------ SOURCE EXTRACT

Another fine study shows [basically] that man cannot reinvent the wheel without beavers in the mix. Who would have thought? So wolves are important to the recovery of yellowstone but can’t do their magic unless beavers do theirs. Hmm. And pretend dams are interesting opportunities to carry logs by helicopter but beavers make the ones that really matter. Are you shocked?
If beavers need willows, willows also need beavers. Beaver dams help create mud flats where new willows can sprout; they also raise the water table, supplying more water to willow roots. When wolves vanished, the willows of the northern range faced a double whammy: too many elk, too few beaver. The result was a scarcity of the thick, lush willow patches needed for a healthy riparian zone.
Wait a minute. Maybe its not just wolves that need beavers to plant the trees that feed the elk that they harvest. Maybe its all of us! Didja think of that?
All agree, however, that beavers might help the willows and riparian zones make a comeback. But until willows are vigorous, beavers could starve. It’s hard to see a way out of this “chicken-and-egg” problem, Marshall says. Perhaps if Yellowstone got a very wet year, encouraging willow growth, combined with a year that saw a low level of elk browsing, beavers could establish a foothold in the small streams of the northern range, as they have in other parts of the park. “It’s feasible that it could happen on its own,” she says. “It’s just not likely in the next few years.”
I’ll tell you what. Instead of using those tax and grant dollars to carry logs and measure trees, why don’t you sponsor a pizza party for every boyscout in the state and involve them in planting stakes of willow as far along the waterline as you and the wolves can see. Then when the sprouts burst along the riverside beavers will settle in and have enough to eat and your problem will be solved.

------------

* ACTIONS TO TAKE
(A) Using the source extract, explain in one or two sentences why willows need beavers.
(B) Answer these from the source extract:
(i) What "double whammy" did the willows of the northern range face when wolves vanished?
(ii) Which two conditions, combined, might let beavers establish a foothold in the small streams of the northern range?
(iii) What kind of event does the writer propose sponsoring for every boyscout in the state?

------ SUPPLIED DATA

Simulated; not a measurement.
{"formula": "Pd12Sn3Bi", "space_group": "P4/mmm", "property": "Mössbauer parameters", "of": {"nucleus": "119Sn"}, "method": {"name": "r²SCAN", "program": "dft", "known_error": "In our tests its isomer shifts missed 27 measured ones by 0.12 mm/s on average, and its splittings were typically a quarter off, and too large for tin(II)."}, "notes": ["The parameters are for atoms at rest. Velocities are for the γ ray of 23.87 keV. The splitting has the sign of eQVzz, for the excited level's tabulated quadrupole moment Q of −132 mb (Stone, IAEA, INDC(NDS)-0833, 2021). A site's number counts its element's sites in the structure's order.", "The isomer shift is against CaSnO₃ or SnO₂, from the density at the nucleus by a straight line that is fitted to the measured shifts of 27 sites. How well it ranks similar crystals hasn't been tested.", "Spin–orbit coupling is left out, which can move the gradients at and beside Sn and Bi. In our tests it moved some heavy elements' by next to nothing, and Bi's in Bi₂Se₃ by over half."], "structure": {"cell": {"a": 4.03, "c": 16.074}, "sites": [["Pd", "1a", 0, 0, 0], ["Pd", "1b", 0, 0, 0.5], ["Pd", "2g", 0, 0, 0.2476], ["Pd", "4i", 0, 0.5, 0.1236], ["Pd", "4i", 0, 0.5, 0.3693], ["Sn", "1c", 0.5, 0.5, 0], ["Sn", "2h", 0.5, 0.5, 0.2453], ["Bi", "1d", 0.5, 0.5, 0.5]], "relaxed_in": "r²SCAN", "starting_structure": "a calculated one from the Alexandria database"}, "values": {"sites": {"Sn1": {"isomer_shift_mm_per_s": 1.7, "quadrupole_splitting_mm_per_s": 0.0, "Vzz_1e21_V_per_m2": 0.014, "asymmetry": 0, "Vzz_axis": "along c"}, "Sn2": {"isomer_shift_mm_per_s": 1.7, "quadrupole_splitting_mm_per_s": 0.06, "Vzz_1e21_V_per_m2": -0.76, "asymmetry": 0, "Vzz_axis": "along c"}}, "mean_isomer_shift_mm_per_s": 1.7}, "ground_state": {"method": "r²SCAN", "program": "dft", "energy_above_hull_meV_per_atom": 1, "magnetic_order": "none"}, "notes_on_the_results": {"notes": ["At Sn2, a coarser mesh of k-points changes the quadrupole splitting by 0.01 mm/s.", "By Löwdin's projections, Sn1's valence shell holds 1.43 s and 2.48 p electrons, of which the p orbital along the axis of Vzz holds 0.82 electrons, and the two across it 0.83 each on average; Sn2's valence shell holds 1.43 s and 2.48 p electrons, of which the p orbital along the axis of Vzz holds 0.83 electrons, and the two across it 0.82 each on average. These counts move charge from anions to cations, so they compare only between sites with like neighbours, and to about 0.03 electron. In our tests an imbalance of under 0.2 electron followed the gradient poorly. In a few test crystals an s electron was worth about +3.6 mm/s of shift, and a p electron −0.4."]}, "run_times": {"this_property": ["r²SCAN single point with electric field gradients (16 atoms, 726 k-points): 24 s on 16 vCPUs (Intel Xeon).", "r²SCAN single point with electric field gradients (16 atoms, 324 k-points): 31 s on 4 vCPUs (AMD EPYC).", "r²SCAN single point (16 atoms, 864 k-points): 35 s on 16 vCPUs (AMD EPYC).", "Together these used 18 vCPU-minutes."]}}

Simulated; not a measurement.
{"formula": "Cs2PaUS6", "space_group": "Fm-3m", "property": "relaxed structure and formation energy", "method": {"name": "r²SCAN+rVV10", "program": "dft", "known_error": "On compounds of Pa to Cm in our tests, with or without rVV10, it missed over 50 measured formation enthalpies by 0.07 to 0.08 eV per atom and 147 volumes by 2.2% on average. Its competing phases and elements may have used any of our builds. Put on one zero, their energies agreed within 0.13 meV per atom in nine of ten, but about one magnetic run in fifty ended in another state."}, "notes": ["A learned potential took the relaxation's first steps, and DFT finished it. No distortion of lower symmetry was looked for, except any that an order of spins or orbitals brings, so the crystal may be unstable against one.", "The values with spin–orbit coupling rest on a further run, with no atom moved and the spins started along c. All the others leave it out. With Pa to Cm we haven't tested the coupling's effect on the formation energy against measurement, and it can differ much between functionals and between programs.", "The hull is built from a list of measured and predicted phases of these elements, in the same method. Most of those were relaxed by a learned potential and then loosely by DFT, which in a few left the potential's cell as it was.", "In our tests the cohesive energies of Th to Cm missed by up to 1 eV per atom.", "The formation energy is relative to bcc Cs, tetragonal Pa, α-U and orthorhombic S₈.", "Our list of phases has no other structure of this formula, so none was compared.", "Few compounds of Pa have been made, so a missing competing phase is likelier than usual.", "A partly filled 5f shell has several states in r²SCAN, and a calculation can end in one that is up to 0.1 eV per atom above the lowest, with another gap and another ranking of the magnetic orders.", "The moments on uranium are the spins alone, without the orbital moment, which opposes the spin and is usually as large or larger. The real moments on uranium, and their order, may be quite different, or they may vanish.", "Protactinium and uranium have no stable isotopes, so this crystal is radioactive.", "Its gap is called direct or indirect in the zone of the magnetic cell, which is twice as large as the crystal's primitive cell and folds its bands. r²SCAN puts the filled 5f levels of uranium too high and the empty ones too low, so the real gap may be much wider than r²SCAN's.", "With spin–orbit coupling a gap in r²SCAN+rVV10 is usually too narrow, so it needn't be nearer the real one than the gap without.", "r²SCAN+rVV10 can choose the wrong magnetic order, or give one to a crystal that really has none."], "values": {"formation_energy_eV_per_atom": -1.758, "energy_above_hull_meV_per_atom": 0, "cohesive_energy_eV_per_atom": 5.05, "band_gap_eV": 1.0, "gap_is_direct": true, "least_direct_gap_eV": 1.0, "density_g_per_cm3": 5.34, "volume_Å3_per_atom": 28.84, "magnetic_order": "antiferromagnetic", "kind_of_order_is_decided_in_this_method": true, "net_moment_μB_per_formula_unit": 0.0, "formation_energy_with_spin_orbit_eV_per_atom": -1.77, "band_gap_with_spin_orbit_eV": 0.83, "dimensions_of_bonding": 3, "is_polar": false, "nearest_neighbours_Å": {"U–S": 2.61, "Pa–S": 2.63, "Cs–S": 3.71}, "neighbours": {"Cs": "12 S at 3.71 Å [CsS₁₂ cuboctahedron]", "Pa": "6 S at 2.63 Å [PaS₆ octahedron]", "U": "6 S at 2.61 Å [US₆ octahedron]", "S": "1 U at 2.61 Å, 1 Pa at 2.63 Å and 4 Cs at 3.71 Å"}, "lowest_mixture_of_other_formulas": [{"formula": "CsPaS3", "space_group": "Pm-3m", "share_of_atoms": 0.5, "formation_energy_eV_per_atom": -1.846, "structure_is_from": "Alexandria"}, {"formula": "Cs4U3S10", "space_group": "I4/mmm", "share_of_atoms": 0.34, "formation_energy_eV_per_atom": -1.594, "structure_is_from": "Alexandria"}, {"formula": "CsU2S5", "space_group": "Immm", "share_of_atoms": 0.16, "formation_energy_eV_per_atom": -1.702, "structure_is_from": "Alexandria"}], "energy_above_that_mixture_meV_per_atom": -20}, "structure": {"cell": {"a": 10.488}, "sites": [["Cs", "8c", 0.25, 0.25, 0.25], ["Pa", "4a", 0, 0, 0], ["U", "4b", 0.5, 0.5, 0.5], ["S", "24e", 0.2509, 0, 0]], "relaxed_in": "r²SCAN+rVV10", "before_relaxation": {"source": "a calculated one from the Alexandria database", "space_group": "Fm-3m", "cell": {"a": 10.57}, "sites": [["Cs", "8c", 0.25, 0.25, 0.25], ["Pa", "4a", 0, 0, 0], ["U", "4b", 0.5, 0.5, 0.5], ["S", "24e", 0.2508, 0, 0]]}}, "notes_on_the_results": {"notes": ["Through its 6 S, Pa shares corners with 6 U. Through its 6 S, U shares corners with 6 Pa. That count leaves out Cs.", "Spin–orbit coupling changes the gap by at most a third, and on average narrows the direct gaps by under a third of the least one, so the bands are taken not to be inverted by it."]}, "run_times": {"relaxation_and_ground_state": ["The learned potential PET-OMat, first guess at the structure, which DFT may not use (10 atoms): 8 s on 4 vCPUs (AMD EPYC).", "r²SCAN+rVV10 single point, 4 runs (10 atoms, spin-polarised): from 21 s (4×4×4 k-mesh, light settings) to 56 s (128 k-points) on 4 vCPUs, summing to 2.3 min.", "r²SCAN+rVV10 single point (20 atoms, 64 k-points, spin-polarised): 32 s on 16 vCPUs (AMD EPYC).", "r²SCAN+rVV10 relaxation (10 atoms, 4×4×4 k-mesh, spin-polarised, 4 steps): 35 s on 16 vCPUs (AMD EPYC).", "r²SCAN+rVV10 single point, 2 runs (light settings): 8 s (10 atoms, 4×4×4 k-mesh) and 24 s (20 atoms, 32 k-points, spin-polarised) on 4 vCPUs (AMD EPYC).", "r²SCAN+rVV10 single point (20 atoms, 32 k-points, spin-polarised, light settings): 11 s on 16 vCPUs (Intel Xeon).", "r²SCAN+rVV10 single point with band energies, 5 runs (20 atoms, spin-polarised): from 21 s (64 k-points, bands at 5 k-points) to 59 s (64 k-points, bands at 46 k-points) on 16 vCPUs (AMD EPYC), summing to 3.1 min.", "r²SCAN+rVV10+SOC single point with band energies, 2 runs (20 atoms, 25 k-points): 42 s (bands at 8 k-points) and 42 s (with a search for the band edges over many further k-points) on 16 vCPUs (AMD EPYC).", "Together these used 1.8 vCPU-hours."]}}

------------

* RESULTS IN ORDER
(A) Beaver dams help create mud flats where new willows can sprout. They also raise the water table, which supplies more water to willow roots.

(B)
(i) Too many elk and too few beaver.
(ii) A very wet year that encouraged willow growth, and a year with a low level of elk browsing.
(iii) A pizza party.